So what’s the number one thing that comes in between you and your spouse “finding” each other? Schedules and stress? Disappointments and hurts? Health issues?
If you struggle to find each other amidst your schedules, consider refining your priorities and setting aside some sacred time for your marriage. I’ve never heard anyone regret making a weekly date night a priority, but I have known couples who regretted all the time and energy they spent elsewhere.
If it’s disappointments and hurts that have piled up between you, pray over those places in your heart and relationship. Commit them to the Lord’s grace and seek to replace the hurt with forgiveness. Consider going to a Christian marriage conference or getting some outside input to help you.

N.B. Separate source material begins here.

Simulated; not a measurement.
{"series": "Selective deposition: Hf(NMe₂)₄ [tetrakis(dimethylamido)hafnium] on a layer of pyrrole on each surface", "what_changes": "the surface", "about": "These values are gathered from the members' own records, and the series may have further members that aren't given here. A pair of members is compared in the methods that have both. The methods disagree on it if two put it in opposite orders, each by more than any stated margin, and it's otherwise too close to tell if one is within that margin. Signs are counted likewise. A percentage is null where the mean size is within the margin. Agreement between methods doesn't show that they're right.", "quantities": [{"quantity": "the whole precursor's adsorption energy on the full layer, in eV", "methods_and_checks": ["Plane-wave PAW DFT on slabs in the DFT code. Learned potentials proposed the structures, r²SCAN+rVV10 converged them, and any other method is a single point on those. Energies have no zero-point terms. Each member has the fastest of its searched reactions, by transition-state theory at 250 °C and 10 Pa, so the sort can change along the series. A product can fall back until its by-product leaves, or until a further step uses it up, which is assumed to take a second. An H atom that splits off an arriving molecule on a metal is assumed not to return. The layer is one packing in a small periodic cell, on an ideal slab, and a missing molecule repeats in every cell. A real layer has a range of gaps, and boundaries and dirt, and can spread aside to make room. A co-reactant can also change it, as by hydrolysing a silane's remaining ligands. So these numbers don't say whether a real film grows. No barrier in a layer has been checked against a measurement. Forty cases on layers were searched again, from another seed and with twice the effort. In r²SCAN+rVV10, 76 bound states moved by 0.06 eV on average (5% of the binding), and three were lower by 0.2 to 0.9 eV. 126 reactions' tops moved by 0.15 eV (13% of their mean distance from the gas's level): 12 were lower by 0.2 to 1.3 eV, and 14 higher by 0.2 to 1.0. So the fastest rate at 250 °C moved over a hundredfold on 17 of 75 faces. Both searches share their potentials and their rules for sites, and can miss the same path. These are calculated steps on ideal slabs, and no forecast of whether or where a film grows, even where the methods agree. A rule that we built on such steps called 22 of 50 published cases of selective deposition rightly (44%), where always saying “no selectivity” gets 25."], "members": [{"member": "amorphous HfO₂ with 6.7 OH per nm²", "r²SCAN+rVV10": -0.98, "rev-vdW-DF2": -0.84, "optB88-vdW": -1.25, "HSE06-D3(BJ)": -1.1, "ωB97M-V": -1.13}, {"member": "bare Cu(111)", "r²SCAN+rVV10": -0.83, "rev-vdW-DF2": -0.75, "optB88-vdW": -1.06}, {"member": "bare W(110)", "r²SCAN+rVV10": -1.12, "rev-vdW-DF2": -0.91, "optB88-vdW": -1.28}], "agreement": {"margin": 0.1, "all methods": {"on_each_member's_sign": {"agree": 3, "disagree": 0}, "on_each_pair's_order": {"agree": 1, "disagree": 0, "too_close_to_tell": 2}}, "rev-vdW-DF2 against r²SCAN+rVV10": {"on_each_member's_sign": {"agree": 3, "disagree": 0}, "on_each_pair's_order": {"agree": 1, "disagree": 0, "too_close_to_tell": 2}, "mean_difference": 0.143, "mean_absolute_difference_as_percent_of_the_mean_size": 14.7, "mean_absolute_difference_in_changes_between_members_as_percent_of_their_mean_size": 44.8}, "optB88-vdW against r²SCAN+rVV10": {"on_each_member's_sign": {"agree": 3, "disagree": 0}, "on_each_pair's_order": {"agree": 2, "disagree": 0, "too_close_to_tell": 1}, "mean_difference": -0.22, "mean_absolute_difference_as_percent_of_the_mean_size": 22.5, "mean_absolute_difference_in_changes_between_members_as_percent_of_their_mean_size": 37.9}}}, {"quantity": "the energy of the fastest reaction's top on the full layer, from the reactants, in eV", "methods_and_checks": ["Plane-wave PAW DFT on slabs in the DFT code. Learned potentials proposed the structures, r²SCAN+rVV10 converged them, and any other method is a single point on those. Energies have no zero-point terms. Each member has the fastest of its searched reactions, by transition-state theory at 250 °C and 10 Pa, so the sort can change along the series. A product can fall back until its by-product leaves, or until a further step uses it up, which is assumed to take a second. An H atom that splits off an arriving molecule on a metal is assumed not to return. The layer is one packing in a small periodic cell, on an ideal slab, and a missing molecule repeats in every cell. A real layer has a range of gaps, and boundaries and dirt, and can spread aside to make room. A co-reactant can also change it, as by hydrolysing a silane's remaining ligands. So these numbers don't say whether a real film grows. No barrier in a layer has been checked against a measurement. Forty cases on layers were searched again, from another seed and with twice the effort. In r²SCAN+rVV10, 76 bound states moved by 0.06 eV on average (5% of the binding), and three were lower by 0.2 to 0.9 eV. 126 reactions' tops moved by 0.15 eV (13% of their mean distance from the gas's level): 12 were lower by 0.2 to 1.3 eV, and 14 higher by 0.2 to 1.0. So the fastest rate at 250 °C moved over a hundredfold on 17 of 75 faces. Both searches share their potentials and their rules for sites, and can miss the same path. These are calculated steps on ideal slabs, and no forecast of whether or where a film grows, even where the methods agree. A rule that we built on such steps called 22 of 50 published cases of selective deposition rightly (44%), where always saying “no selectivity” gets 25."], "members": [{"member": "amorphous HfO₂ with 6.7 OH per nm²", "note": "Hf(NMe₂)₄ → HfC₈H₂₄N₄(H)*, with what it took from the face in brackets. Its top is a constrained structure, and no saddle.", "r²SCAN+rVV10": -0.65, "rev-vdW-DF2": -0.46, "optB88-vdW": -0.91, "HSE06-D3(BJ)": -0.74, "ωB97M-V": -0.81}, {"member": "bare Cu(111)", "note": "Hf(NMe₂)₄ → C₈H₂₃HfN₄* + H*, by C–H scission.", "r²SCAN+rVV10": 0.1, "rev-vdW-DF2": 0.22, "optB88-vdW": -0.2}, {"member": "bare W(110)", "note": "[C₄H₃N]H* + Hf(NMe₂)₄ → [C₄H₃N]Hf(NMe₂)₃* + HNMe₂, where the inhibitor's group is in square brackets.", "r²SCAN+rVV10": 0.13, "rev-vdW-DF2": 0.38, "optB88-vdW": 0.31}], "agreement": {"margin": 0.1, "all methods": {"on_each_member's_sign": {"agree": 2, "disagree": 1}, "on_each_pair's_order": {"agree": 2, "disagree": 0, "too_close_to_tell": 1}}, "rev-vdW-DF2 against r²SCAN+rVV10": {"on_each_member's_sign": {"agree": 2, "disagree": 0, "too_close_to_tell": 1}, "on_each_pair's_order": {"agree": 2, "disagree": 0, "too_close_to_tell": 1}, "mean_difference": 0.187, "mean_absolute_difference_as_percent_of_the_mean_size": 63.6, "mean_absolute_difference_in_changes_between_members_as_percent_of_their_mean_size": 16.7}, "optB88-vdW against r²SCAN+rVV10": {"on_each_member's_sign": {"agree": 2, "disagree": 0, "too_close_to_tell": 1}, "on_each_pair's_order": {"agree": 2, "disagree": 0, "too_close_to_tell": 1}, "mean_difference": -0.127, "mean_absolute_difference_as_percent_of_the_mean_size": 84.1, "mean_absolute_difference_in_changes_between_members_as_percent_of_their_mean_size": 61.5}}}, {"quantity": "the whole precursor's adsorption energy on the layer with one molecule missing, in eV", "methods_and_checks": ["Plane-wave PAW DFT on slabs in the DFT code. Learned potentials proposed the structures, r²SCAN+rVV10 converged them, and any other method is a single point on those. Energies have no zero-point terms. Each member has the fastest of its searched reactions, by transition-state theory at 250 °C and 10 Pa, so the sort can change along the series. A product can fall back until its by-product leaves, or until a further step uses it up, which is assumed to take a second. An H atom that splits off an arriving molecule on a metal is assumed not to return. The layer is one packing in a small periodic cell, on an ideal slab, and a missing molecule repeats in every cell. A real layer has a range of gaps, and boundaries and dirt, and can spread aside to make room. A co-reactant can also change it, as by hydrolysing a silane's remaining ligands. So these numbers don't say whether a real film grows. No barrier in a layer has been checked against a measurement. Forty cases on layers were searched again, from another seed and with twice the effort. In r²SCAN+rVV10, 76 bound states moved by 0.06 eV on average (5% of the binding), and three were lower by 0.2 to 0.9 eV. 126 reactions' tops moved by 0.15 eV (13% of their mean distance from the gas's level): 12 were lower by 0.2 to 1.3 eV, and 14 higher by 0.2 to 1.0. So the fastest rate at 250 °C moved over a hundredfold on 17 of 75 faces. Both searches share their potentials and their rules for sites, and can miss the same path. These are calculated steps on ideal slabs, and no forecast of whether or where a film grows, even where the methods agree. A rule that we built on such steps called 22 of 50 published cases of selective deposition rightly (44%), where always saying “no selectivity” gets 25."], "members": [{"member": "amorphous HfO₂ with 6.7 OH per nm²", "r²SCAN+rVV10": -1.2, "rev-vdW-DF2": -0.92, "optB88-vdW": -1.41, "HSE06-D3(BJ)": -1.41, "ωB97M-V": -1.37}, {"member": "bare Cu(111)", "r²SCAN+rVV10": -1.33, "rev-vdW-DF2": -0.96, "optB88-vdW": -1.36}, {"member": "bare W(110)", "r²SCAN+rVV10": -1.18, "rev-vdW-DF2": -0.97, "optB88-vdW": -1.32}], "agreement": {"margin": 0.1, "all methods": {"on_each_member's_sign": {"agree": 3, "disagree": 0}, "on_each_pair's_order": {"agree": 0, "disagree": 0, "too_close_to_tell": 3}}, "rev-vdW-DF2 against r²SCAN+rVV10": {"on_each_member's_sign": {"agree": 3, "disagree": 0}, "on_each_pair's_order": {"agree": 0, "disagree": 0, "too_close_to_tell": 3}, "mean_difference": 0.287, "mean_absolute_difference_as_percent_of_the_mean_size": 23.2, "mean_absolute_difference_in_changes_between_members_as_percent_of_their_mean_size": 106.7}, "optB88-vdW against r²SCAN+rVV10": {"on_each_member's_sign": {"agree": 3, "disagree": 0}, "on_each_pair's_order": {"agree": 0, "disagree": 0, "too_close_to_tell": 3}, "mean_difference": -0.127, "mean_absolute_difference_as_percent_of_the_mean_size": 10.2, "mean_absolute_difference_in_changes_between_members_as_percent_of_their_mean_size": 120.0}}}, {"quantity": "the energy of the fastest reaction's top on the layer with one molecule missing, from the reactants, in eV", "methods_and_checks": ["Plane-wave PAW DFT on slabs in the DFT code. Learned potentials proposed the structures, r²SCAN+rVV10 converged them, and any other method is a single point on those. Energies have no zero-point terms. Each member has the fastest of its searched reactions, by transition-state theory at 250 °C and 10 Pa, so the sort can change along the series. A product can fall back until its by-product leaves, or until a further step uses it up, which is assumed to take a second. An H atom that splits off an arriving molecule on a metal is assumed not to return. The layer is one packing in a small periodic cell, on an ideal slab, and a missing molecule repeats in every cell. A real layer has a range of gaps, and boundaries and dirt, and can spread aside to make room. A co-reactant can also change it, as by hydrolysing a silane's remaining ligands. So these numbers don't say whether a real film grows. No barrier in a layer has been checked against a measurement. Forty cases on layers were searched again, from another seed and with twice the effort. In r²SCAN+rVV10, 76 bound states moved by 0.06 eV on average (5% of the binding), and three were lower by 0.2 to 0.9 eV. 126 reactions' tops moved by 0.15 eV (13% of their mean distance from the gas's level): 12 were lower by 0.2 to 1.3 eV, and 14 higher by 0.2 to 1.0. So the fastest rate at 250 °C moved over a hundredfold on 17 of 75 faces. Both searches share their potentials and their rules for sites, and can miss the same path. These are calculated steps on ideal slabs, and no forecast of whether or where a film grows, even where the methods agree. A rule that we built on such steps called 22 of 50 published cases of selective deposition rightly (44%), where always saying “no selectivity” gets 25."], "members": [{"member": "amorphous HfO₂ with 6.7 OH per nm²", "note": "O–H* + Hf(NMe₂)₄ → O–Hf(NMe₂)₃* + HNMe₂. Its top is a constrained structure, and no saddle.", "r²SCAN+rVV10": -1.1, "rev-vdW-DF2": -0.74, "optB88-vdW": -1.22, "HSE06-D3(BJ)": -1.14, "ωB97M-V": -1.24}, {"member": "bare Cu(111)", "note": "Hf(NMe₂)₄ → C₈H₂₃HfN₄* + H*, by C–H scission.", "r²SCAN+rVV10": -0.38, "rev-vdW-DF2": -0.17, "optB88-vdW": -0.5}, {"member": "bare W(110)", "note": "[C₄H₃N]H* + Hf(NMe₂)₄ → [C₄H₃N]Hf(NMe₂)₃* + HNMe₂, where the inhibitor's group is in square brackets.", "r²SCAN+rVV10": -0.94, "rev-vdW-DF2": -0.66, "optB88-vdW": -0.82}], "agreement": {"margin": 0.1, "all methods": {"on_each_member's_sign": {"agree": 3, "disagree": 0}, "on_each_pair's_order": {"agree": 2, "disagree": 0, "too_close_to_tell": 1}}, "rev-vdW-DF2 against r²SCAN+rVV10": {"on_each_member's_sign": {"agree": 3, "disagree": 0}, "on_each_pair's_order": {"agree": 2, "disagree": 0, "too_close_to_tell": 1}, "mean_difference": 0.283, "mean_absolute_difference_as_percent_of_the_mean_size": 35.1, "mean_absolute_difference_in_changes_between_members_as_percent_of_their_mean_size": 20.8}, "optB88-vdW against r²SCAN+rVV10": {"on_each_member's_sign": {"agree": 3, "disagree": 0}, "on_each_pair's_order": {"agree": 3, "disagree": 0}, "mean_difference": -0.04, "mean_absolute_difference_as_percent_of_the_mean_size": 14.9, "mean_absolute_difference_in_changes_between_members_as_percent_of_their_mean_size": 33.3}}}]}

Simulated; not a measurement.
{"formula": "ZnCoF5", "space_group": "C2/c", "property": "phonon spectrum", "method": {"name": "harmonic phonons by finite displacements in r²SCAN+U", "program": "Our DFT code for the forces and phonopy 4.13 for the interpolation, with our own scripts for the force constants and sums", "known_error": "In our tests of r²SCAN, 11 of 136 crystals with a measured structure had an imaginary mode, and in 7 crystals whose lowest mode was at 20i to 73i cm⁻¹, VASP's lay within 9 cm⁻¹ of it."}, "notes": ["The force constants are from frozen waves at 6 distinct wavevectors, on a superlattice that is at least 10 Å across.", "The LO–TO splitting is from Born charges and ε∞ found by perturbation theory in our DFT code with PBEsol+U, on the crystal as relaxed in PBEsol+U, with a U of 3.32 eV on Co, so the longitudinal modes and the highest frequency are less sure than the rest.", "The optical frequencies at Γ are without the shift of the longitudinal modes.", "The zone's boundary is listed only where a wave doubles the cell.", "The dispersion's lines are in the reciprocal axes of the conventional cell, and run from Γ up to the wave that doubles the primitive cell. A point with * is interpolated, which is least sure for the lowest branches, and can make a real mode imaginary. At ζ = 0 the longitudinal modes have their shift for that direction.", "A negative frequency is an imaginary one.", "Wavevectors q are in the reciprocal axes of the conventional cell.", "The remaining notes are on the crystal's structure and ground state.", "In our tests on five chlorides and bromides, the gap in r²SCAN with a U was up to 1.5 eV too narrow. We have tested no fluoride, whose gap may be several eV too narrow.", "r²SCAN+U can choose the wrong magnetic order, or give one to a crystal that really has none."], "caution": "Some of these results are doubtful; see the notes after them.", "structure": {"cell": {"a": 8.427, "b": 6.114, "c": 7.343, "beta": 116.22}, "sites": [["Zn", "4e", 0, 0.4689, 0.25], ["Co", "4a", 0, 0, 0], ["F", "4e", 0, 0.1224, 0.25], ["F", "8f", 0.0297, 0.3057, 0.9587], ["F", "8f", 0.2399, 0.0445, 0.6351]], "relaxed_in": "r²SCAN+U (U = 2.3 eV on Co)", "starting_structure": "a calculated one from the Materials Project"}, "values": {"has_imaginary_modes": true, "most_imaginary_frequency_cm-1": -45, "most_imaginary_at": "q = (1/2, 1/2, 0)", "highest_frequency_cm-1": 679, "optical_frequencies_at_gamma_cm-1": [47, 50, 72, 93, 102, 122, 127, 145, 148, 158, 163, 166, 190, 210, 211, 211, 212, 230, 244, 245, 253, 266, 279, 281, 290, 310, 320, 321, 389, 443, 444, 445, 464, 475, 498, 572, 595, 602, 608], "highest_longitudinal_frequency_at_gamma_cm-1": 679, "frequencies_at_zone_boundary_cm-1": {"q = (1/2, 1/2, 0)": [-45, 30, 75, 86, 91, 102, 116, 126, 135, 141, 147, 153, 158, 173, 178, 179, 193, 193, 200, 222, 223, 232, 234, 261, 274, 282, 294, 305, 318, 318, 329, 389, 410, 432, 470, 503, 505, 521, 568, 588, 608, 645], "q = (1, 0, 0)": [-21, 64, 70, 72, 97, 104, 105, 110, 123, 149, 155, 155, 169, 175, 191, 197, 197, 208, 209, 211, 223, 226, 241, 247, 270, 273, 284, 288, 298, 345, 354, 392, 443, 444, 477, 485, 500, 532, 582, 583, 595, 601], "q = (0, 0, 1/2)": [41, 41, 73, 73, 82, 82, 100, 100, 113, 113, 136, 136, 160, 160, 166, 166, 215, 215, 236, 236, 246, 246, 247, 247, 266, 266, 290, 290, 317, 317, 359, 359, 448, 448, 474, 474, 483, 483, 604, 604, 615, 615], "q = (1/2, 1/2, 1/2)": [48, 48, 61, 93, 103, 105, 108, 116, 127, 139, 147, 150, 157, 161, 179, 186, 196, 199, 219, 225, 231, 237, 249, 258, 264, 272, 287, 291, 316, 319, 361, 362, 418, 437, 470, 481, 522, 522, 585, 588, 618, 618], "q = (1, 0, 1/2)": [54, 54, 90, 90, 105, 105, 122, 122, 143, 143, 150, 150, 159, 159, 194, 194, 201, 201, 215, 215, 224, 224, 237, 237, 257, 257, 306, 306, 325, 325, 359, 359, 443, 443, 477, 477, 514, 514, 589, 589, 605, 605]}, "dispersion_cm-1": {"(ζ, 0, 0)": {"ζ = 0": [0, 0, 0, 47, 52, 73, 93, 102, 122, 128, 146, 148, 158, 163, 166, 190, 210, 211, 211, 230, 244, 245, 253, 253, 266, 279, 281, 300, 310, 321, 321, 389, 443, 445, 447, 464, 475, 499, 595, 602, 608, 679], "ζ = 1/2*": [22, 45, 46, 64, 85, 95, 95, 107, 128, 152, 154, 155, 162, 167, 170, 180, 185, 211, 219, 220, 223, 243, 248, 255, 266, 282, 284, 294, 311, 327, 336, 384, 444, 446, 456, 473, 500, 523, 572, 597, 599, 646], "ζ = 1": [-21, 64, 70, 72, 97, 104, 105, 110, 123, 149, 155, 155, 169, 175, 191, 197, 197, 208, 209, 211, 223, 226, 241, 247, 270, 273, 284, 288, 298, 345, 354, 392, 443, 444, 477, 485, 500, 532, 582, 583, 595, 601]}, "(0, ζ, 0)": {"ζ = 0": [0, 0, 0, 47, 50, 73, 93, 102, 122, 127, 145, 157, 158, 166, 189, 201, 210, 211, 212, 227, 230, 244, 245, 253, 266, 281, 281, 290, 316, 321, 321, 401, 443, 445, 445, 464, 498, 543, 572, 595, 608, 628], "ζ = 1/2*": [-45, 69, 70, 90, 92, 102, 119, 121, 127, 139, 148, 155, 166, 170, 170, 177, 197, 202, 207, 220, 226, 233, 248, 255, 259, 261, 276, 313, 318, 325, 340, 394, 412, 456, 463, 470, 520, 542, 577, 602, 602, 607], "ζ = 1": [-21, 64, 70, 72, 97, 104, 105, 110, 123, 149, 155, 155, 169, 175, 191, 197, 197, 208, 209, 211, 223, 226, 241, 247, 270, 273, 284, 288, 298, 345, 354, 392, 443, 444, 477, 485, 500, 532, 582, 583, 595, 601]}, "(0, 0, ζ)": {"ζ = 0": [0, 0, 0, 47, 68, 73, 93, 102, 122, 132, 148, 151, 158, 163, 166, 202, 210, 211, 211, 215, 241, 244, 245, 253, 266, 279, 281, 310, 320, 321, 330, 389, 443, 445, 464, 475, 475, 509, 595, 602, 608, 619], "ζ = 1/4*": [13, 43, 57, 59, 75, 76, 93, 100, 117, 121, 141, 148, 154, 161, 167, 185, 205, 218, 224, 229, 240, 245, 250, 255, 266, 274, 279, 308, 311, 322, 340, 379, 445, 449, 465, 475, 477, 500, 599, 604, 610, 618], "ζ = 1/2": [41, 41, 73, 73, 82, 82, 100, 100, 113, 113, 136, 136, 160, 160, 166, 166, 215, 215, 236, 236, 246, 246, 247, 247, 266, 266, 290, 290, 317, 317, 359, 359, 448, 448, 474, 474, 483, 483, 604, 604, 615, 615]}}, "density_of_states": {"bin_width_cm-1": 40, "percent_of_modes": [1, 7, 10, 12, 10, 12, 10, 7, 4, 2, 3, 6, 4, 2, 5, 5, 0], "percent_imaginary": 0.4}, "mean_frequency_cm-1": null, "zero_point_energy_meV_per_atom": null, "vibrational_entropy_J_per_K_mol_atoms": null, "isochoric_heat_capacity_J_per_K_mol_atoms": null}, "ground_state": {"method": "r²SCAN+U", "program": "our DFT code", "energy_above_hull_meV_per_atom": 33, "magnetic_order": "antiferromagnetic"}, "notes_on_the_results": {"notes": ["There are imaginary modes at 2 of the 6 wavevectors that were calculated. The lowest calculated mode is 45i cm⁻¹ at q = (1/2, 1/2, 0). It has 38% of its kinetic energy on F, 37% on Zn and 25% on Co, and moves the atoms mostly along c. F moves furthest. So the crystal would distort at 0 K, unless zero-point motion prevents it. Heat can make such a structure stable, which harmonic phonons can't show.", "The sums over the modes don't count as values, since they need every mode to be real. With every imaginary mode, which is 0.4% of all, taken as a real one of the same size, the sums over the zone give a mean frequency of 272 cm⁻¹, a zero-point energy of 50.6 meV per atom, and at 298 K an entropy of 25.6 and a heat capacity of 21.0 J/(K·mol of atoms). The lowest gap in the spectrum runs from 401 to 410 cm⁻¹.", "The forces are those of its calculated antiferromagnetic order at 0 K."]}, "run_times": {"this_property": ["Our DFT code, r²SCAN+U single point, 108 runs (spin-polarised): from 18 s (28 atoms, 72 k-points) to 81 s (56 atoms, 36 k-points) on 16 vCPUs (AMD EPYC), summing to 91 min.", "Our DFT code, PBEsol+U single point, 2 runs (28 atoms, 30 k-points, spin-polarised): 14 to 15 s each on 4 vCPUs (AMD EPYC).", "Our DFT code, PBEsol+U single point (28 atoms, 120 k-points, spin-polarised): 18 s on 16 vCPUs (AMD EPYC).", "Our DFT code, PBEsol+U search for the lowest filling of the orbitals (28 atoms, 8 k-points, spin-polarised, light settings): 54 s on 4 vCPUs (AMD EPYC).", "Our DFT code, PBEsol+U relaxation (28 atoms, 30 k-points, spin-polarised, 6 steps): 15 s on 16 vCPUs (AMD EPYC).", "Our DFT code, PBEsol+U single point with band energies, 3 runs (28 atoms, 120 k-points, spin-polarised): from 18 s (bands at 15 k-points) to 35 s (bands at 86 k-points) on 16 vCPUs (AMD EPYC), summing to 74 s.", "Our DFT code, PBEsol+U DFPT permittivity and Born charges with their ground state (28 atoms, 48 k-points, further k-points of its own for the field's response, spin-polarised): 96 s on 16 vCPUs (AMD EPYC).", "phonopy, phonon spectrum and thermal properties from given force constants (14 atoms): 6 s on 4 vCPUs (AMD EPYC).", "phonopy, phonon density of states from given force constants (14 atoms): 3 s on 4 vCPUs (AMD EPYC).", "phonopy, phonon dispersion from given force constants (14 atoms): 1 s on 4 vCPUs (AMD EPYC).", "Together these used 25 vCPU-hours."]}}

If health issues or “season of life” transitions (like a new baby or maybe an elderly parent who has moved in) have changed the way you and your spouse connect, pray for the Lord to show you ways to express your love in light of the new needs your marriage now carries. Over the course of this last year, I’ve personally had health issues that really zapped ability to be very giving. I hated feeling so needy. Eric carried more responsibility and concern while I wasn’t well. As I spent time recuperating, feeling a host of unwanted things, the one way I was still able to love on my man was praying for him. I prayed so much for him this year. Real love doesn’t just look one way. It runs deep enough so that when life comes and piles on top of it, those waters are still flowing strong beneath the surface.
I’m praying the Lord would grant you grace in your marriage to keep trying and seeking the other out, even if you have your “hits and misses.”